Directory

Start date:
Mid December
End date:
Early February
Locations:
Dry Valleys Southern Royal Society Range
Principle Investigator:
Dr Brenda Hall
Organisation:
The University of Maine
State
Maine
The response of the Antarctic Ice Sheet to past episodes of rapidly warming climate can be understood through glacial geologic data. Researchers will use a combination of glacial geologic mapping and radiocarbon dating of algal deposits enclosed in recessional moraines at the glacial headlands of the southern Royal Society Range. They aim to reconstruct the evolution of the Antarctic Ice Sheet during the massive warming of the last glacial/interglacial transition and inform understanding of future ice-sheet response to global warming.
Five participants will work at the western margin of McMurdo Sound, concentrated in the southern Royal Society Range. In each season they will deploy to the field and tent camp at three sites for five weeks in late December through January. Field sites will be accessed by foot from camps.
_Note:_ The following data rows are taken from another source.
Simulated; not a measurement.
{"material": "Y₅Sn₃ on GaP(001)", "family": "metallic compounds on III–V and II–VI semiconductors", "design": {"semiconductor": "GaP", "face": "(001)", "contact": "Y5Sn3"}, "name": "Y₅Sn₃ on GaP(001)", "semiconductor": "GaP", "semiconductor_face": "(001)", "contact": "Y5Sn3", "contact_structure": "relaxed from COD 1527516", "contact_space_group": "P6_3/mcm", "spin": "none, so any magnetic order is left out", "terminating_element": null, "segregated_element": null, "method": "Periodic cells of alternating semiconductor and contact, each with two interfaces and its own orientation of the contact, which takes the strain. The learned potential PET-MAD chose each cell's endings and arrangement. Our DFT code then relaxed all but the semiconductor's middle in r²SCAN (PAW, 480 eV). A barrier joins r²SCAN's Fermi level to the bulk's HSE06 band edges through the electrostatic potential in that middle, with spin–orbit coupling in the valence edge. It and the interface energy are means of the cell's two interfaces. The interface energy is against the bulk semiconductor and the strained contact, whose strain energy is the learned potential's, at the chemical potentials given, which are in the middle of any range that is left free, and against the pure element for any added atoms. That with no reservoir has each cell at the potentials that favour it least, of those that the two crystals allow. A relaxation has settled once its forces are under 0.12 eV/Å and the next step promises under 0.03 eV, or once they are under 0.35 eV/Å and two steps have gained under 0.03 eV.", "check_against_measurements": {"summary": "This method failed its comparison with measurements on such contacts. Against 47 published barriers of cleanly laid contacts on III–V crystals, nearly all pure metals and two on an antimony-covered face, it was 0.30 eV off (root mean square), and 0.19 eV too low on average. The difference between two contacts on one crystal was 0.22 eV off, which is worse than the 0.17 eV of predicting none, though the difference between two semiconductors under one metal did beat that. These compounds, the ordered alloys and interface energies are unchecked. So these values are this method's, and aren't known to be a real contact's.", "properties": {}}, "notes": ["every interface is clean and at 0 K; the search lets the outer 3 to 4 Å of each crystal mix, which for a reactive metal can take up most or all of the contact, as that may be only 11 Å thick", "the search is short and can miss the lowest arrangement, and the barriers have no image lowering or band bending", "the k-mesh is shifted to leave out the zone's centre, so states at a band's very edge aren't sampled; a negative barrier means that the Fermi level lies in the band, and its size is rough", "VASP supplied the band edges' small steps from the k-mesh to the true extrema, and the spin–orbit shift"], "caution": "Some of these results are doubtful; see the notes after them.", "electron_barrier_eV": 0.9, "hole_barrier_eV": 1.33, "hse06_band_gap_eV": 2.23, "interface_energy_J_per_m2": -0.46, "interface_energy_with_no_reservoir_J_per_m2": 0.19, "values_are": "means over the cells", "cells_without_a_result": 0, "barrier_standard_error_eV": 0.16, "barrier_standard_error_is": "from these cells' scatter", "chemical_potentials_against_the_elements_eV": {"Ga": -0.53, "P": -0.53, "Y": -0.75, "Sn": -1.25}, "cells": [{"contact_face": "(11-21)", "contact_strains_percent": [-0.7, -3.3], "area_angstrom2": 118.8, "formula": "Ga64P72Sn19Y41", "electron_barrier_eV": 1.06, "hole_barrier_eV": 1.17, "interface_energy_J_per_m2": -0.48, "rough_electron_barriers_at_the_semiconductors_upper_and_lower_faces_from_the_field_in_its_middle_eV": [1.16, 0.96], "k_mesh": [4, 4, 1], "largest_force_eV_per_angstrom": 0.048, "relaxation_settled": true, "thickest_mixed_layer_angstrom": 3.0, "contact_atoms": 60, "contact_atoms_over_3.6_angstrom_from_the_semiconductors": 30, "structure_from_the_learned_potential": {"lattice_angstrom": [[7.707, 7.707, 0.0], [-7.707, 7.707, 0.0], [-0.113, 1.56, 37.268]], "species": ["Y", "Sn", "Sn", "Sn", "Y", "Sn", "Y", "P", "Sn", "Sn", "Y", "Y", "Y", "Y", "Y", "P", "Y", "P", "P", "Y", "P", "P", "P", "Y", "P", "Y", "Ga", "Ga", "Ga", "Ga", "Ga", "Ga", "Ga", "Ga", "P", "P", "P", "P", "P", "P", "P", "P", "Ga", "Ga", "Ga", "Ga", "Ga", "Ga", "Ga", "Ga", "P", "P", "P", "P", "P", "P", "P", "P", "Ga", "Ga", "Ga", "Ga", "Ga", "Ga", "Ga", "Ga", "P", "P", "P", "P", "P", "P", "P", "P", "Ga", "Ga", "Ga", "Ga", "Ga", "Ga", "Ga", "Ga", "P", "P", "P", "P", "P", "P", "P", "P", "Ga", "Ga", "Ga", "Ga", "Ga", "Ga", "Ga", "Ga", "P", "P", "P", "P", "P", "P", "P", "P", "Ga", "Ga", "Ga", "Ga", "Ga", "Ga", "Ga", "Ga", "P", "P", "P", "P", "P", "P", "P", "P", "Ga", "Ga", "Ga", "Ga", "Ga", "Ga", "Ga", "Ga", "P", "P", "P", "P", "P", "P", "P", "P", "Ga", "Ga", "Ga", "Ga", "Ga", "Ga", "Ga", "Ga", "P", "Y", "P", "Y", "P", "P", "Sn", "P", "P", "Y", "P", "Y", "Y", "Y", "P", "Y", "Y", "Y", "Y", "Sn", "Sn", "Sn", "Y", "Y", "Sn", "Sn", "Sn", "Y", "Y", "Y", "Y", "Y", "Y", "Y", "Y", "Sn", "Sn", "Sn", "Y", "Y", "Sn", "Sn", "Sn", "Y", "Y", "Y", "Y", "Y", "Y", "Y"], "cartesian_positions_angstrom": [[-3.853, 6.835, -14.707], [-6.925, 6.863, -14.215], [-0.782, 6.866, -14.204], [3.855, 11.193, -14.086], [1.087, 9.346, -13.873], [3.854, 7.67, -13.913], [-1.091, 1.633, -13.875], [-3.862, 9.277, -13.316], [0.762, 4.272, -13.546], [-0.763, 11.982, -13.543], [-3.856, 12.085, -13.13], [2.016, 12.004, -11.708], [-2.013, 4.304, -11.716], [-1.85, 8.11, -11.527], [-5.873, 8.101, -11.53], [0.559, 9.614, -11.049], [1.984, 7.25, -11.439], [-3.853, 6.149, -10.452], [-0.565, 1.91, -11.056], [5.685, 7.275, -11.402], [0.193, 13.668, -10.238], [3.854, 9.599, -10.538], [3.836, 5.372, -10.411], [1.402, 3.726, -10.525], [-0.197, 5.954, -10.23], [-1.406, 11.44, -10.519], [-2.611, 9.446, -8.902], [2.041, 9.647, -9.058], [-2.039, 1.95, -9.058], [-2.042, 5.891, -8.745], [-5.109, 9.436, -8.904], [2.038, 13.597, -8.746], [5.863, 5.862, -8.646], [1.867, 5.854, -8.654], [1.946, 11.534, -7.588], [5.786, 7.836, -7.494], [-1.947, 3.831, -7.585], [-1.904, 11.482, -7.552], [-1.975, 7.759, -7.388], [1.905, 3.768, -7.552], [1.926, 7.827, -7.496], [-5.73, 7.755, -7.382], [7.72, 7.716, -6.102], [-0.029, 3.846, -6.151], [-3.855, 3.839, -6.152], [-3.849, 7.695, -6.03], [-3.853, 11.564, -6.158], [3.854, 7.722, -6.106], [-0.013, 7.716, -6.106], [0.03, 11.553, -6.152], [0.0, 1.927, -4.769], [0.0, 5.781, -4.769], [-3.854, 5.781, -4.769], [-3.854, 9.634, -4.769], [3.854, 5.781, -4.769], [3.854, 9.634, -4.769], [0.0, 9.634, -4.769], [0.0, 13.488, -4.769], [1.927, 13.488, -3.406], [1.927, 1.927, -3.406], [-1.927, 1.927, -3.406], [-1.927, 5.781, -3.406], [-1.927, 9.634, -3.406], [5.781, 5.781, -3.406], [1.927, 5.781, -3.406], [1.927, 9.634, -3.406], [-5.781, 7.708, -2.044], [1.927, 3.854, -2.044], [-1.927, 3.854, -2.044], [-1.927, 7.708, -2.044], [-1.927, 11.561, -2.044], [5.781, 7.708, -2.044], [1.927, 7.708, -2.044], [1.927, 11.561, -2.044], [-3.854, 3.854, -0.681], [-3.854, 7.708, -0.681], [7.708, 7.708, -0.681], [0.0, 3.854, -0.681], [0.0, 7.708, -0.681], [0.0, 11.561, -0.681], [-3.854, 11.561, -0.681], [3.854, 7.708, -0.681], [-3.854, 5.781, 0.681], [-3.854, 9.634, 0.681], [0.0, 1.927, 0.681], [0.0, 5.781, 0.681], [0.0, 9.634, 0.681], [0.0, 13.488, 0.681], [3.854, 5.781, 0.681], [3.854, 9.634, 0.681], [-1.927, 1.927, 2.044], [-1.927, 5.781, 2.044], [-5.781, 5.781, 2.044], [-5.781, 9.634, 2.044], [1.927, 5.781, 2.044], [1.927, 9.634, 2.044], [-1.927, 9.634, 2.044], [-1.927, 13.488, 2.044], [-1.927, 3.854, 3.406], [-1.927, 7.708, 3.406], [-5.781, 7.708, 3.406], [1.927, 3.854, 3.406], [1.927, 7.708, 3.406], [1.927, 11.561, 3.406], [-1.927, 11.561, 3.406], [5.781, 7.708, 3.406], [7.708, 7.708, 4.769], [0.0, 3.854, 4.769], [3.854, 11.561, 4.769], [-3.854, 7.708, 4.769], [-3.854, 11.561, 4.769], [3.854, 7.708, 4.769], [0.0, 7.708, 4.769], [0.0, 11.561, 4.769], [-0.024, 1.914, 6.094], [0.047, 5.794, 6.149], [-3.839, 5.769, 6.147], [-3.859, 9.62, 6.155], [3.82, 5.803, 6.159], [3.866, 9.635, 6.182], [0.023, 9.614, 6.085], [-0.053, 13.511, 6.133], [1.896, 13.496, 7.428], [-1.857, 9.542, 7.438], [-5.854, 9.597, 7.461], [5.725, 5.907, 7.518], [-1.882, 5.747, 7.486], [1.889, 9.565, 7.497], [-1.874, 1.941, 7.542], [1.944, 5.83, 7.605], [-1.969, 11.557, 8.675], [1.748, 11.58, 8.788], [1.932, 3.803, 8.841], [-5.779, 7.653, 8.832], [-1.642, 3.895, 8.894], [-1.82, 7.614, 8.903], [5.757, 7.786, 9.03], [1.938, 7.762, 9.042], [3.929, 11.078, 9.454], [-3.797, 8.413, 9.781], [-3.776, 10.833, 9.92], [3.837, 8.666, 10.178], [-0.325, 11.528, 10.2], [-7.638, 7.735, 10.26], [0.022, 7.704, 10.468], [1.343, 3.85, 11.117], [0.176, 13.436, 11.558], [2.117, 11.173, 11.699], [-0.321, 9.712, 11.719], [-1.802, 3.736, 11.767], [0.205, 1.731, 11.895], [3.596, 3.823, 12.073], [0.382, 5.929, 12.556], [3.757, 9.05, 12.641], [-3.882, 5.138, 12.801], [3.67, 6.247, 13.106], [-1.276, 13.671, 13.199], [-5.981, 6.622, 13.801], [-2.104, 10.613, 13.794], [1.151, 8.709, 13.89], [-3.996, 8.548, 13.938], [1.822, 2.771, 13.97], [6.248, 8.673, 13.977], [-2.171, 6.63, 14.175], [3.744, 11.148, 15.038], [0.734, 11.417, 15.394], [-0.948, 3.722, 15.401], [3.721, 7.816, 15.871], [1.141, 6.028, 15.889], [-1.356, 13.714, 15.944], [3.73, 4.219, 16.055], [-0.893, 8.33, 16.425], [-7.008, 8.289, 16.405], [-3.968, 8.528, 16.742], [-2.083, 5.264, 17.771], [1.878, 12.995, 17.736], [-1.44, 11.087, 17.781], [1.212, 3.376, 17.772], [1.868, 9.203, 17.818], [5.614, 9.182, 17.811], [3.739, 5.969, 18.807], [0.71, 6.186, 19.112], [-0.93, 13.873, 19.137], [-3.965, 10.299, 19.589], [-1.377, 8.48, 19.703], [-6.546, 8.464, 19.682], [-3.96, 6.657, 19.727], [-0.906, 3.011, 20.194], [0.687, 10.734, 20.199], [3.746, 10.921, 20.524], [5.6, 7.766, 21.465], [1.883, 7.765, 21.468], [-1.504, 5.789, 21.464], [1.286, 13.499, 21.473], [1.912, 3.912, 21.669], [-2.141, 11.629, 21.67]]}, "structure_relaxed_in_r2scan": {"lattice_angstrom": [[7.707, 7.707, 0.0], [-7.707, 7.707, 0.0], [-0.124, 1.661, 37.277]], "species": ["Y", "Sn", "Sn", "Sn", "Y", "Sn", "Y", "P", "Sn", "Sn", "Y", "Y", "Y", "Y", "Y", "P", "Y", "P", "P", "Y", "P", "P", "P", "Y", "P", "Y", "Ga", "Ga", "Ga", "Ga", "Ga", "Ga", "Ga", "Ga", "P", "P", "P", "P", "P", "P", "P", "P", "Ga", "Ga", "Ga", "Ga", "Ga", "Ga", "Ga", "Ga", "P", "P", "P", "P", "P", "P", "P", "P", "Ga", "Ga", "Ga", "Ga", "Ga", "Ga", "Ga", "Ga", "P", "P", "P", "P", "P", "P", "P", "P", "Ga", "Ga", "Ga", "Ga", "Ga", "Ga", "Ga", "Ga", "P", "P", "P", "P", "P", "P", "P", "P", "Ga", "Ga", "Ga", "Ga", "Ga", "Ga", "Ga", "Ga", "P", "P", "P", "P", "P", "P", "P", "P", "Ga", "Ga", "Ga", "Ga", "Ga", "Ga", "Ga", "Ga", "P", "P", "P", "P", "P", "P", "P", "P", "Ga", "Ga", "Ga", "Ga", "Ga", "Ga", "Ga", "Ga", "P", "P", "P", "P", "P", "P", "P", "P", "Ga", "Ga", "Ga", "Ga", "Ga", "Ga", "Ga", "Ga", "P", "Y", "P", "Y", "P", "P", "Sn", "P", "P", "Y", "P", "Y", "Y", "Y", "P", "Y", "Y", "Y", "Y", 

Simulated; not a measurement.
{"formula": "Rb2Zn5As4", "space_group": "Cmcm", "property": "spin–orbit splittings at the band edges", "method": {"name": "r²SCAN with spin–orbit coupling", "program": "dft", "known_error": "In our tests on 11 semiconductors with no atom heavier than tellurium, r²SCAN's split-off energies were typically 5% under the measured ones (in Carrier and Wei, arXiv:cond-mat/0403409), while its gaps are usually too narrow, and its spin splittings have had only one test against measurement (Sakano et al., arXiv:1205.3005)."}, "notes": ["The bands, and so the gap, were made self-consistent with spin–orbit coupling, with no atom moved.", "The crystal has an inversion, which with time reversal keeps every level twofold, so no band's spins are split.", "Coordinates of k are in the reciprocal axes of the conventional cell."], "structure": {"cell": {"a": 11.647, "b": 7.105, "c": 11.745}, "sites": [["Rb", "8e", 0.2174, 0, 0], ["Zn", "4c", 0, 0.0111, 0.25], ["Zn", "8f", 0, 0.344, 0.6082], ["Zn", "8g", 0.1442, 0.3845, 0.25], ["As", "8f", 0, 0.2819, 0.0999], ["As", "8g", 0.1559, 0.7583, 0.25]], "relaxed_in": "r²SCAN", "starting_structure": "a measured one from the Crystallography Open Database"}, "values": {"r²SCAN_gap_without_the_coupling_eV": 0.56, "r²SCAN_gap_with_the_coupling_eV": 0.49, "valence_top_at": "Γ", "conduction_bottom_at": "near k = (1, 0.29, 0)", "valence_spin_splitting_meV": 0, "valence_spin_splitting_coefficient_α_eV_Å": 0, "conduction_spin_splitting_meV": 0, "conduction_spin_splitting_coefficient_α_eV_Å": 0}, "ground_state": {"method": "r²SCAN", "program": "dft", "energy_above_hull_meV_per_atom": 4, "magnetic_order": "none"}, "notes_on_the_results": {"notes": ["Without the coupling, neither edge is a threefold level that lies clear of the other bands, so no split-off energy is given.", "The remaining notes are on the crystal's structure and ground state.", "At its size, the gap in r²SCAN is typically 20 to 40% too narrow, by our tests, and can be under half the real one."]}, "run_times": {"this_property": ["r²SCAN+SOC single point with band energies (22 atoms, 32 k-points, with a search for the band edges over many further k-points): 48 s on 16 vCPUs (AMD EPYC)."]}}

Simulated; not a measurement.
{"formula": "CuMgO2", "space_group": "I4_1/amd", "property": "phonon spectrum", "method": {"name": "harmonic phonons by finite displacements in r²SCAN", "program": "The DFT code for the forces and phonopy 4.13 for the interpolation, with our own scripts for the force constants and sums", "known_error": "In our tests of r²SCAN on magnetic insulators, mostly with a U, the highest optical frequency at Γ, without any longitudinal shift, was typically 1% from the measured one and at worst 35% (17 crystals), and the entropy, which lacks the spins' part, up to 22% too low (4)."}, "notes": ["The force constants are from frozen waves at 6 distinct wavevectors, on a superlattice that is at least 8 Å across.", "Its magnetic state has less symmetry than its space group, as has any distortion that comes with it, which can split modes, and where it makes two kinds of one named point, the softer is listed.", "The LO–TO splitting is from Born charges and ε∞ found by perturbation theory with PBEsol+U, on the crystal as relaxed in PBEsol+U, with a U of 7 eV on Cu, so the longitudinal modes and the highest frequency are less sure than the rest.", "The optical frequencies at Γ are without the shift of the longitudinal modes.", "The sums over the modes are given whether or not the crystal survives to each temperature, and leave out anharmonicity, thermal expansion and the spins' part.", "An instability between the calculated wavevectors could be missed, as could a weak one to a uniform strain.", "The Debye temperature is that of a Debye spectrum with the same mean frequency, and can lie far from the usual one, which rests on the sound waves.", "Wavevectors q are in the reciprocal axes of the conventional cell.", "The remaining notes are on the crystal's structure and ground state.", "r²SCAN can choose the wrong magnetic order, or give one to a crystal that really has none."], "caution": "Some of these results are doubtful; see the notes after them.", "values": {"has_imaginary_modes": false, "highest_frequency_cm-1": 623, "optical_frequencies_at_gamma_cm-1": [132, 141, 141, 155, 222, 293, 298, 298, 298, 326, 339, 339, 425, 455, 455, 462, 462, 586, 586, 609, 609], "highest_longitudinal_frequency_at_gamma_cm-1": 623, "frequencies_at_zone_boundary_cm-1": {"q = (0, 0, 1)": [108, 108, 112, 112, 113, 113, 216, 216, 276, 276, 299, 299, 348, 348, 445, 445, 465, 465, 471, 471, 581, 581, 613, 613], "q = (1/2, 0, 1/2)": [117, 123, 166, 183, 187, 235, 238, 255, 258, 260, 277, 311, 329, 362, 397, 403, 447, 449, 456, 499, 561, 569, 575, 602], "q = (1/2, 1/2, 0)": [127, 127, 214, 214, 228, 228, 251, 251, 258, 258, 260, 260, 305, 306, 433, 433, 450, 450, 479, 479, 498, 499, 599, 600]}, "dispersion_cm-1": {"(ζ, 0, 0)": {"ζ = 0": [0, 0, 0, 132, 141, 141, 155, 222, 293, 297, 298, 301, 326, 339, 339, 425, 455, 455, 462, 544, 586, 609, 609, 623], "ζ = 1/4*": [74, 106, 132, 155, 162, 170, 196, 236, 276, 281, 285, 310, 334, 354, 392, 405, 442, 454, 456, 512, 581, 585, 605, 606], "ζ = 1/2*": [115, 125, 166, 179, 191, 234, 243, 255, 259, 264, 283, 291, 330, 370, 400, 402, 443, 446, 456, 503, 560, 568, 575, 602], "ζ = 3/4*": [104, 104, 150, 153, 161, 174, 225, 244, 264, 275, 282, 333, 337, 341, 352, 400, 444, 465, 466, 512, 578, 590, 598, 608], "ζ = 1": [108, 108, 112, 112, 113, 113, 216, 216, 276, 276, 299, 299, 348, 348, 445, 445, 465, 465, 471, 471, 581, 581, 613, 613]}, "(ζ, ζ, 0)": {"ζ = 0": [0, 0, 0, 132, 141, 141, 155, 222, 293, 297, 298, 301, 326, 339, 339, 425, 455, 455, 462, 544, 586, 609, 609, 623], "ζ = 1/8*": [69, 72, 119, 132, 148, 162, 175, 225, 275, 283, 295, 323, 327, 355, 356, 402, 437, 447, 463, 540, 575, 595, 608, 622], "ζ = 1/4*": [111, 120, 148, 165, 197, 203, 218, 233, 256, 265, 296, 328, 345, 367, 382, 390, 397, 405, 476, 530, 547, 557, 604, 617], "ζ = 3/8*": [122, 127, 192, 197, 222, 228, 237, 244, 250, 257, 282, 299, 322, 343, 379, 409, 432, 436, 483, 506, 512, 519, 598, 608], "ζ = 1/2": [127, 127, 214, 214, 228, 228, 251, 251, 258, 258, 260, 260, 305, 306, 433, 433, 450, 450, 479, 479, 498, 499, 599, 600]}, "(0, 0, ζ)": {"ζ = 0": [0, 0, 0, 132, 141, 141, 167, 293, 297, 298, 298, 326, 339, 339, 425, 455, 455, 462, 462, 491, 586, 586, 609, 609], "ζ = 1/4*": [33, 33, 43, 129, 140, 140, 167, 286, 295, 295, 298, 323, 341, 341, 428, 453, 453, 464, 464, 489, 585, 585, 609, 609], "ζ = 1/2*": [65, 65, 78, 123, 135, 135, 172, 270, 287, 287, 297, 315, 344, 344, 437, 449, 449, 468, 468, 485, 583, 583, 611, 611], "ζ = 3/4*": [91, 91, 99, 115, 126, 126, 188, 245, 279, 279, 297, 305, 347, 347, 446, 446, 451, 470, 470, 477, 581, 581, 613, 613], "ζ = 1": [108, 108, 112, 112, 113, 113, 216, 216, 276, 276, 299, 299, 348, 348, 445, 445, 465, 465, 471, 471, 581, 581, 613, 613]}}, "density_of_states": {"bin_width_cm-1": 40, "percent_of_modes": [0, 1, 5, 7, 8, 9, 12, 8, 8, 7, 8, 5, 7, 4, 5, 7]}, "mean_frequency_cm-1": 341, "mean_frequency_by_element_cm-1": {"Cu": 195, "Mg": 350, "O": 410}, "debye_temperature_of_the_mean_frequency_K": 654, "widest_gap_cm-1": 0, "zero_point_energy_meV_per_atom": 63.4, "vibrational_free_energy_meV_per_atom": {"50 K": 63, "100 K": 62, "200 K": 55, "298 K": 39, "600 K": -45, "1000 K": -212}, "vibrational_entropy_J_per_K_mol_atoms": {"50 K": 0.7, "100 K": 3.6, "200 K": 11.4, "298 K": 18.5, "600 K": 33.7, "1000 K": 46.0}, "isochoric_heat_capacity_J_per_K_mol_atoms": {"50 K": 1.9, "100 K": 7.2, "200 K": 15.5, "298 K": 19.6, "600 K": 23.4, "1000 K": 24.4}, "isochoric_specific_heat_at_298_K_J_per_g_K": 0.655, "mean_on_site_force_constant_N_per_m": {"Cu": 173, "Mg": 199, "O": 176}, "rms_displacement_along_one_axis_at_298_K_Å": null, "rms_displacement_along_one_axis_at_0_K_Å": null, "rms_displacement_by_axis_at_298_K_Å": null}, "structure": {"origin_choice": 2, "cell": {"a": 4.013, "c": 9.468}, "sites": [["Cu", "4a", 0, 0.75, 0.125], ["Mg", "4b", 0, 0.25, 0.375], ["O", "8e", 0, 0.25, 0.1423]], "relaxed_in": "r²SCAN", "starting_structure": "a calculated one from the Alexandria database"}, "ground_state": {"method": "r²SCAN", "program": "dft", "energy_above_hull_meV_per_atom": 67, "magnetic_order": "antiferromagnetic"}, "notes_on_the_results": {"notes": ["No mode is imaginary at the wavevectors that were calculated. Between them the interpolation dips to 5i cm⁻¹ in a few modes, which is probably its own error.", "The zone's boundary is listed only where a wave doubles the cell. The softest mode there has 93% of its kinetic energy on Cu, and moves the atoms mostly along c. Cu moves furthest.", "The spectrum has no gap wider than 6 cm⁻¹.", "The displacements are unsettled and may be far off, and the sums at 50 to 200 K are less sure than the rest, since they rest on the longest waves, which the interpolation makes too soft.", "The forces are those of its calculated antiferromagnetic order at 0 K.", "The dispersion's lines are in the reciprocal axes of the conventional cell, and run from Γ up to the wave that doubles the primitive cell. A point with * is interpolated, which is least sure for the lowest branches, and can make a real mode imaginary. At ζ = 0 the longitudinal modes have their shift for that direction. On a superlattice under 10 Å across, a low mode with * can be off by half or more, as one was in our test of HfVGe. The moments make some equivalent directions unlike. Each line is only one of those, and its indices don't say which. Here the interpolation may well make the lowest modes too soft.", "The remaining notes are on the crystal's structure and ground state.", "Another structure of this formula, one from the Materials Project in space group Cmme, lies 29 meV per atom below the crystal.", "Without a U, the gap in r²SCAN of a compound with moments on an open d shell can be several times too narrow."]}, "run_times": {"this_property": ["r²SCAN single point, 59 runs (spin-polarised): from 10 s (16 atoms, 300 k-points) to 57 s (32 atoms, 150 k-points) on 16 vCPUs (AMD EPYC), summing to 37 min.", "PBEsol+U single point, 4 runs (16 atoms, spin-polarised): from 8 s (36 k-points, light settings) to 12 s (60 k-points) on 4 vCPUs (AMD EPYC), summing to 40 s.", "PBEsol+U single point (16 atoms, 240 k-points, spin-polarised): 12 s on 16 vCPUs (AMD EPYC).", "PBEsol+U search for the lowest filling of the orbitals, 2 runs (16 atoms, 3×3×3 k-mesh, spin-polarised, light settings): 5 to 10 s each on 4 vCPUs (AMD EPYC).", "PBEsol+U relaxation (16 atoms, 60 k-points, spin-polarised, 6 steps): 12 s on 16 vCPUs (AMD EPYC).", "PBEsol+U single point with band energies, 2 runs (16 atoms, 240 k-points, spin-polarised): 11 s (bands at 5 k-points) and 19 s (bands at 122 k-points) on 16 vCPUs (AMD EPYC).", "PBEsol+U DFPT permittivity and Born charges with their ground state (16 atoms, 144 k-points, further k-points of its own for the field's response, spin-polarised): 48 s on 16 vCPUs (AMD EPYC).", "phonopy, phonon spectrum and thermal properties from given force constants (8 atoms): 4 s on 4 vCPUs (Intel Xeon).", "phonopy, phonon density of states from given force constants (8 atoms): 4 s on 4 vCPUs (AMD EPYC).", "phonopy, phonon dispersion from given force constants (8 atoms): 1 s on 4 vCPUs (Intel Xeon).", "Together these used 10 vCPU-hours."]}}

Helicopter support will be required for camp put-ins and moves and for three day trips to remote sites each season.
Field work will consist of ground-truthing satellite and aerial imagery and walking sampling transects to collect algal and rock samples for radiocarbon dating. Collected samples will be shipped off-continent for analysis. The group will not perform work in Crary Laboratory, but will require use of an office for short periods before and after field deployment.